Enrique Krauze’s op-ed in the New York Times (“Bringing Mexico Closer to God,” June 28, 2006) about Andrés Manuel López Obrador, Mexico’s leftist presidential candidate, reveals more about Krauze’s conservative outlook than about the true prospects of a López Obrador administration. Lacking substantive facts, Krauze mixes a few casual remarks with his own personal impressions to project the ghost of “messianic populism” onto López Obrador’s future presidency.
But the main threat to Mexico’s fragile democracy is not a ghost. It is, instead, the brutal reality of the country’s social inequality. Twelve years after NAFTA was implemented — official sources attest — almost fifty percent of Mexicans still live in poverty. Measures of wealth dispersion are dismal, comparable to those in Brazil, Haiti, and sub-Saharan Africa. Many Mexicans are under the impression that Felipe Calderón, the candidate of the right, “has failed to convey real concern for Mexico’s poor,” as Krauze puts it, because he has no actual concern for Mexico’s poor.
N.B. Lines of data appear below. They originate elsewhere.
Calculated properties

According to LDA, Ag4ClI3 (P3m1) (+2% uniaxial strain along [11-20]) has an atomic volume of 28.0 A^3/atom.
According to r²SCAN, ordered PdGe0.25Si0.75 (#36) has a theoretical band gap of 0.00 eV.
At the GGA-PBEsol level, VP2O7 (#14) (-2.4% (001) biaxial strain) shows a largest O–ligand distance in the first coordination shell of 1.604 Å and a strain along the (001) plane normal of 0.795 %.
At the GGA-PBE level, PbSi5C5Sn (#156) (remark: doubtful: it includes the strain energy of another functional's geometry) shows an E_form of 0.26 eV atom⁻¹.
At the rev-vdW-DF2 level, Sn2Cd2SSe3 (#6) shows a density of 6.166 g/cm³, an average nearest-neighbor distance of 2.814 Å, a lattice parameter a of 4.125 Å, a unit-cell edge length b of 4.129 Å, a lattice constant c of 11.56 Å and a conventional unit cell angle β of 90.02 °.
According to MACE-MPA-0 (machine-learned potential), IrPdGeSi (Pm) (-1.2% biaxial strain in the (100) plane) has an atomic volume of 15.2 A^3/atom.
At the PET-OMat-S (machine-learned potential) level, HfC (#225) (same cell size and shape as NbC) shows an aggregate compressional wave velocity VP of 6.774 km/s, a shear sound speed (polycrystalline) of 3.986 km/s and a ΘD (elastic) of 584.0 K. Experiment gives unstrained HfC (NaCl type, Fm-3m) a Debye temperature of 552 K (from elastic constants).
According to GGA-PBE, CaLaFe2O6 (#225) has a DOS within ~0.2 eV of EF of 0.340 states/eV per atom, a spin polarization near the Fermi level of -50.68 %, a polycrystalline shear modulus in the Voigt-Reuss-Hill approximation of 86.74 GPa, a Hill Young's modulus EH of 221.6 GPa, a single-crystal elastic constant C11 of 273.6 GPa and a single-crystal elastic constant C12 of 112.3 GPa.
At the r²SCAN level, InCl3 (#167) shows an electron effective mass of 0.46 m_0.
According to SevenNet-l3i5 (machine-learned potential), ordered Al0.75Ga0.25As (#215) (+3% (111) biaxial strain) has a strain energy per atom of 16.43 meV/atom and a mean biaxial stress (tension positive) of 3.580 GPa.
At the revTPSS level, Lu2Si3O9 (P63/mcm) shows a theoretical band gap of 4.57 eV.
At the GGA-PBE level, Li2TaAsO6 (#146) shows a lattice parameter a of 5.058 Å, a lattice constant c of 13.30 Å, a density of 6.183 g/cm³ and an average nearest-neighbor distance of 1.896 Å.
According to GGA-PBE, CoAgAlAs (Pm) (-2.25% biaxial strain in the (001) plane) has an atomic volume of 15.3 A^3/atom.
At the rev-vdW-DF2 level, WMo3Se8 (P-6m2) shows a theoretical band gap of 0.82 eV.
At the HSE06 level, YScAl2O6 (#164) shows a theoretical minimum direct energy gap of 5.792 eV.
According to GGA-PBE, Sr2BiNbO6 (P4/mmm) has a DOS within ~0.2 eV of EF of 0.127 states/eV per atom.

There can be no political stability in Mexico and — therefore — lasting growth without narrowing the gaping economic divide between the rich and poor. López Obrador’s redistributive policies promise to be effective without disrupting private ownership and markets; not only compatible with the growth of the economy but actually growth inducing. Wall Street seems to have grasped this. Joydeep Mukherji, Standard & Poor’s specialist in Latin America, recently told CNN en Español that foreign investors’ real concern was Mexico’s ability to grow in the long run, which depended on stable social conditions, and dismissed short-term turbulence should López Obrador win.
López Obrador has been quite consistent in his economic policy stance, pledging to respect the autonomy of Mexico’s central bank, rejecting fiscal and monetary policy gimmicks, and ruling out increased indebtedness. While fulfilling his vow to tackle inequality will require a substantial hike in tax revenues, López Obrador intends to accomplish it by eliminating tax privileges for the rich and well connected, limiting tax evasion, fighting corruption, and reducing the top bureaucracy’s frivolous spending and outrageous salaries. Krauze dismisses it as demagoguery, but it is credible.
As mayor of Mexico City, López Obrador proved to be a resourceful penny pincher. With a limited budget, subject to strict oversight by a federal congress dominated by rival parties, he began to rebuild the central areas of Mexico City devastated by the 1985 earthquake, improved public transportation by expanding old metro lines and building new ones, tackled traffic congestion (a large contributor to air pollution) by building surprisingly efficient elevated bypasses, and provided subsidies to single mothers, the elderly, and the disabled — all on a shoestring. Private investment in Mexico’s capital reached rates it had not had in decades. His mayoral experience convinced him that corruption and waste are a gigantic diversion of public resources. His fiscal plan is not inconsistent with his social agenda.
The “free markets” credo and the “pull-yourself-by-the-bootstraps” moralising of the PAN lack popular appeal. Backed by the financial and political muscle of prominent businessmen with strong conservative leanings, to the poor, this discourse smacks of hypocrisy — doublespeak where helping the rich at public expense becomes a “stimulus to private investment” and helping the poor turns you into a “populist.” Aware of this, Calderón’s campaign strategy defaulted to fearmongering, saturating the airwaves with negative messages.
A López Obrador victory, Calderón claims, will be a prelude to economic crises, foreign capital flight, authoritarian rule, expropriations, militarization, and violence. Intentionally or not, Krauze’s article fits in this strategy. But, to judge by the massive attendance and enthusiasm in López Obrador’s campaign meetings and rallies, the strategy has not worked. Popular instincts may prove prescient: In the long run, the real danger is inaction in the face of Mexico’s monstrous inequities. A monarchical presidency under López Obrador, on the other hand, is in Krauze’s imagination only.